Question

A number lies between 300 and 400. If the number is added to the number formed by reversing its digits, the sum is 888 and if the unit’s digit and the ten’s digit change places, then the new number exceeds the original number by 9. Then the number is:
(a) 354
(b) 341
(c) 348
(d) 345

Answer 1

Hint: Assume that the required number is ‘3xy’ with ‘3’ as its hundred’s place digit, ‘x’ as its ten’s place digit and ‘y’ as its unit’s place digit. Therefore, the number formed by reversing its digits is ‘yx3’. Also, the number formed by reversing the unit’s place and ten’s place digit is ‘3yx’. Write the number ‘3xy’ in the form: $300+10x+y$, ‘yx3’ in the form: $100y+10x+3$ and ‘3yx’ in the form: $300+10y+x$. Use the given information to form two linear equations in two variables. Solve the obtained equations to get the number.

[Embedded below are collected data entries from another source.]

DFT results

ScAlO3 (scandium aluminum oxide) (R3c) / r2SCAN+rVV10 / volumetric mass density: 4.12 g/cm3 / decomposition energy ΔEd (compound minus competing phases): 50 meV per atom / cohesive energy: 6.89 eV/atom [measured: ScAlO3 (perovskite, Pnma): density = 4.28 g/cm³]
MnIrSn (F-43m) / r2SCAN / volumetric mass density: 10.52 g/cm3 / decomposition energy ΔEd (compound minus competing phases): 19 meV per atom / cohesive energy: 4.87 eV/atom / total density of states (TDOS) at EF: 0.42 per eV per atom
NaBaBO3 (C2/m) / r2SCAN / volumetric mass density: 4.50 g/cm3 / cohesive energy: 5.71 eV/atom
Ba3ClF5 (P4/mmm) / r2SCAN / volumetric mass density: 4.68 g/cm3 / cohesive energy: 5.15 eV/atom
Within PBE, cubic perovskite CsCdF3 is found to have a computed min. direct gap of 4.145 eV. Hf3SiO8 in #71 (ε_[010] = -1.6%, uniaxial) was studied in HSE06@PBE, where its computed min. direct gap equals 4.602 eV. A free-standing 2D crystal of Bi2Te3 (bismuth telluride) was studied in PBEsol+D3, where its computed min. direct gap equals 1.291 eV. Cs3ZnBr5 (cesium zinc bromide) in #140 (-4.5% (001) biaxial strain, out-of-plane dimension fixed) was studied in HSE06@PBE, where its computed min. direct gap equals 5.048 eV. Within PBEsol, TiSi2O6 in #21 is found to have a computed min. direct gap of 4.262 eV. Cs2CuYBr6 (cesium copper yttrium bromide) in #225 was studied in PBE, where its computed min. direct gap equals 2.628 eV. alpha-Si3N4 (sheared by +4.5% between the [11-20] and [0001] axes) was studied in PBE0, where its computed min. direct gap equals 6.844 eV. In the lab, unstrained Si3N4 (P31c) shows an optical gap of 5.6 eV (powder, diffuse reflectance edge). Within HSE06, inverse perovskite Ca3PbO is found to have a computed min. direct gap of 0.488 eV. Within PBEsol, HfSi5N8 in #82 is found to have a computed min. direct gap of 3.423 eV. Within RPBE+D3, stannite Cu2HgGeS4 in I-42m (+2.25% uniaxial strain along [110]) (remark: doubtful: the gap is so narrow that the bands may be crossed or inverted) is found to have a computed min. direct gap of 0.046 eV. Measurements on unstrained Cu2HgGeS4 (high-temperature orthorhombic, Pmn21) find a band gap of 1.6 eV. K2NiF4-type Ca2SiO4 was studied in HSE06@PBE, where its computed min. direct gap equals 7.183 eV. ordered Ba0.5Ca0.5F2 in #166 (-0.75% biaxial strain parallel to (11-20)) was studied in HSE06@PBE, where its computed min. direct gap equals 8.872 eV. Within PBE+SOC, a free-standing 2D crystal of ZrPtSe4 (zirconium platinum selenide) (remark: doubtful: the gap is so narrow that the bands may be crossed or inverted) is found to have a computed min. direct gap of 0.443 eV. ordered Na0.5Li0.5S in #156 (-0.75% biaxial strain parallel to (0001)) was studied in GW (G0W0@PBE), where its computed min. direct gap equals 2.678 eV. Within HSE06, Sc2InGaO6 in R3 is found to have a computed min. direct gap of 4.865 eV. Al2O3 in R3m (+2.4% uniaxial strain along [0001]) was studied in PW91, where its computed min. direct gap equals 3.999 eV. Experiment gives unstrained Al2O3 (R-3c) a band gap of 8.8 eV. Within PBE0@PBE, Tl2InBiF6 in Fm-3m is found to have a computed min. direct gap of 2.576 eV. Ge2SnSiO8 in #47 was studied in PBE, where its computed min. direct gap equals 1.599 eV. Within HSE06@PBE, MgCdZn2O4 (magnesium cadmium zinc oxide) in #6 is found to have a computed min. direct gap of 2.305 eV. Within HSEsol, ZnSn3O4 (zinc tin oxide) in #25 is found to have a computed min. direct gap of 2.340 eV. Ba2TiSnO6 (barium titanium tin oxide) in #123 (ε_[110] = +3%, uniaxial) was studied in HSE06, where its computed min. direct gap equals 3.248 eV. Within WC, α-PbO2-type MgH2 (initial structure: Pbcn) is found to have a computed min. direct gap of 3.602 eV. RbPF6 in R-3 was studied in WC, where its computed min. direct gap equals 7.653 eV. SbBN2 in #164 was studied in optB88-vdW, where its computed min. direct gap equals 2.331 eV. TiO2 (titanium oxide) in #136 (in the unit cell of SnO2) was studied in GW (G0W0@PBE), where its computed min. direct gap equals 2.699 eV. As measured, unstrained TiO2 (rutile, P42/mnm) has a smallest direct gap of 3.2 eV. Within HSE06, LiCa3MgB3N6 in #166 is found to have a computed min. direct gap of 3.811 eV. Within HSE06@PBE, the Ca-Mg-Bi compound CaMg2Bi2 in #164 is found to have a computed min. direct gap of 1.164 eV. HfGe2Si3N8 in #5 (-3% biaxial strain parallel to (001)) was studied in HSE06@PBE, where its computed min. direct gap equals 3.154 eV. Within LDA, wurtzite Si0.5Ge0.5 in #186 is found to have a computed min. direct gap of 0.252 eV. ordered Ge0.375Si0.625 in #8 (ε_[100] = +1%, uniaxial) was studied in LDA, where its computed min. direct gap equals 0.721 eV. Within PBEsol, In2AlSb3 (indium aluminum antimonide) in #119 is found to have a computed min. direct gap of 0.185 eV. LaAlO3 (lanthanum aluminum oxide) in #156 was studied in GW (G0W0@PBE), where its computed min. direct gap equals 3.578 eV. Measurements on LaAlO3 (perovskite, R-3c) find a band gap of 5.6 eV.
We ran DFT (r2SCAN) on hexagonal Gd$_6$IrAu$_2$ (P-62m, No. 189) and found that its atomic volume is 26.3 A^3/atom. We ran DFT (r2SCAN) on rhombohedral ordered Li$_4$Sn$_{0.5}$Si$_{0.5}$ (R-3m, No. 166) and found that its atomic volume is 16.6 A^3/atom. When Ba2Bi2O2S3 (C2/m) is calculated with r²SCAN+rVV10, the atomic volume is 24.4 A^3/atom. When rhombohedral LiCdInF$_6$ (R3, No. 146) is calculated with DFT (r2SCAN), the atomic volume is 13.8 A^3/atom. We ran DFT-PBE on hexagonal ZrTiSi (P-62m, No. 189) and found that its atomic volume is 17.7 A^3/atom. When tetragonal U$_2$Mo (I4/mmm, No. 139) is calculated with DFT-PBE, the atomic volume is 19.0 A^3/atom. Measurements on Zr3Co (Cmcm) find a volume of 19.83 Å³/atom (diffraction). We ran DFT-PBEsol on Zr3Co (Pnma) and found that its atomic volume is 19.3 A^3/atom. We ran r²SCAN+rVV10 on orthorhombic Ba$_3$Ca$_3$TlBi$_2$F (Amm2, No. 38) and found that its atomic volume is 34.7 A^3/atom. In the lab, GdTaO4 (P2/c) shows a volume of 12.61 Å³/atom (diffraction). We ran DFT-PBE on M'-type gadolinium tantalate and found that its atomic volume is 12.9 A^3/atom. We ran DFT (r2SCAN) on orthorhombic K$_2$AgTaSe$_4$ (Fddd, No. 70) and found that its atomic volume is 31.0 A^3/atom. We ran DFT (r2SCAN) on MnInAlS4 (I-4) and found that its atomic volume is 23.2 A^3/atom. When BaAlSi5O2N7 (P1) is calculated with DFT (r2SCAN), the atomic volume is 12.2 A^3/atom. We ran DFT-PBEsol on cubic Ba$_2$LaTaO$_6$ (Fm-3m, No. 225) and found that its atomic volume is 16.2 A^3/atom. When monoclinic LaVO$_3$(TeO$_3$) (P2$_1$, No. 4) (no spin) is calculated with r²SCAN+rVV10, the atomic volume is 14.7 A^3/atom. We ran DFT (r2SCAN) on trigonal Li$_3$Sc$_3$Nb$_2$C$_4$ (P-3m1, No. 164) and found that its atomic volume is 15.7 A^3/atom. We ran DFT (r2SCAN) on tetragonal U$_2$Ni$_2$Sn (P4/mbm, No. 127) and found that its atomic volume is 19.7 A^3/atom. When trigonal CsKNaSb (P-3m1, No. 164) is calculated with DFT-PBE, the atomic volume is 43.1 A^3/atom. When tetragonal Ta$_4$NiP (I422, No. 97) is calculated with DFT (r2SCAN), the atomic volume is 15.4 A^3/atom. We ran DFT-PBE on tetragonal CsKSe (P4/nmm, No. 129) and found that its atomic volume is 44.7 A^3/atom. When orthorhombic strontium thiogallate (SrGa$_2$S$_4$) (Fddd, No. 70) is calculated with DFT (r2SCAN), the atomic volume is 23.7 A^3/atom. We ran r²SCAN+rVV10 on monoclinic NiRhTe$_4$ (C2/m, No. 12) and found that its atomic volume is 23.5 A^3/atom. When monoclinic Ca$_2$MgP$_2$ (P2$_1$/c, No. 14) is calculated with DFT (r2SCAN), the atomic volume is 23.4 A^3/atom. In the lab, Gd2OS2 (P21/c) shows a volume of 19.89 Å³/atom (293 K, diffraction). When monoclinic Gd$_2$OS$_2$ (P2$_1$/c, No. 14) is calculated with DFT-PBE, the atomic volume is 20.2 A^3/atom. When Pb2CdWO6 (R3) is calculated with DFT (r2SCAN), the atomic volume is 14.2 A^3/atom.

Complete step-by-step answer:
Let us assume that the required number is ‘3xy’, as the number lies between 300 and 400, so its hundred’s place digit should be 3. Therefore, the number formed by reversing its digits is ‘yx3’. Also, the number formed by reversing the unit’s place and ten’s place digit is ‘3yx’.
Now, a number of the form ‘3yz’ is written as: $300+10x+y$, because 3, x and y are simply the face values of a number but the place value of ‘3’ is hundred, ‘x’ is ten and ‘y’ is unit. Similarly, ‘yx3’ is written as: $100y+10x+3$ and ‘3yx’ is written as: $300+10y+x$.
It is given that, the sum of the number obtained by adding the assumed number and the reverse of the number is 888. Therefore, mathematically,
$\begin{align}
  & 300+10x+y+100y+10x+3=888 \\
 & \Rightarrow 303+20x+101y=888 \\
 & \Rightarrow 20x+101y=888-303 \\
 & \Rightarrow 20x+101y=585..................(i) \\
\end{align}$
Also, we have been provided with the information that, when the unit’s digit and the ten’s digit change places, then the new number exceeds the original number by 9. Therefore, mathematically,
$\begin{align}
  & 300+10y+x=300+10x+y+9 \\
 & \Rightarrow 10y+x=10x+y+9 \\
 & \Rightarrow 10y-y+x-10x=9 \\
 & \Rightarrow 9y-9x=9 \\
 & \Rightarrow y-x=1 \\
 & \Rightarrow y=x+1..................(ii) \\
\end{align}$
Substituting the value of y from equation (ii) in equation (i), we have,
\[\begin{align}
  & 20x+101\left( x+1 \right)=585 \\
 & \Rightarrow 20x+101x+101=585 \\
 & \Rightarrow 121x=585-101 \\
 & \Rightarrow 121x=484 \\
 & \Rightarrow x=\dfrac{484}{121} \\
 & \Rightarrow x=4 \\
\end{align}\]
Now, substituting the value of x in equation (ii), we get,
$\begin{align}
  & y=x+1 \\
 & \Rightarrow y=4+1 \\
 & \Rightarrow y=5 \\
\end{align}$
Therefore, the required number is ‘3xy’ = 345. Hence, option (d) is the correct answer.

Note: One should not get confused in place value and face value of any number. The number we have assumed is ‘3xy’ and, 3, x and y are simply the face values of hundred’s place digit, ten’s place digit and one’s place digit respectively. Now, we have assumed the number as ‘3xy’, because it is lying between 300 and 400, as provided in the question. So, the hundred’s place must be 3.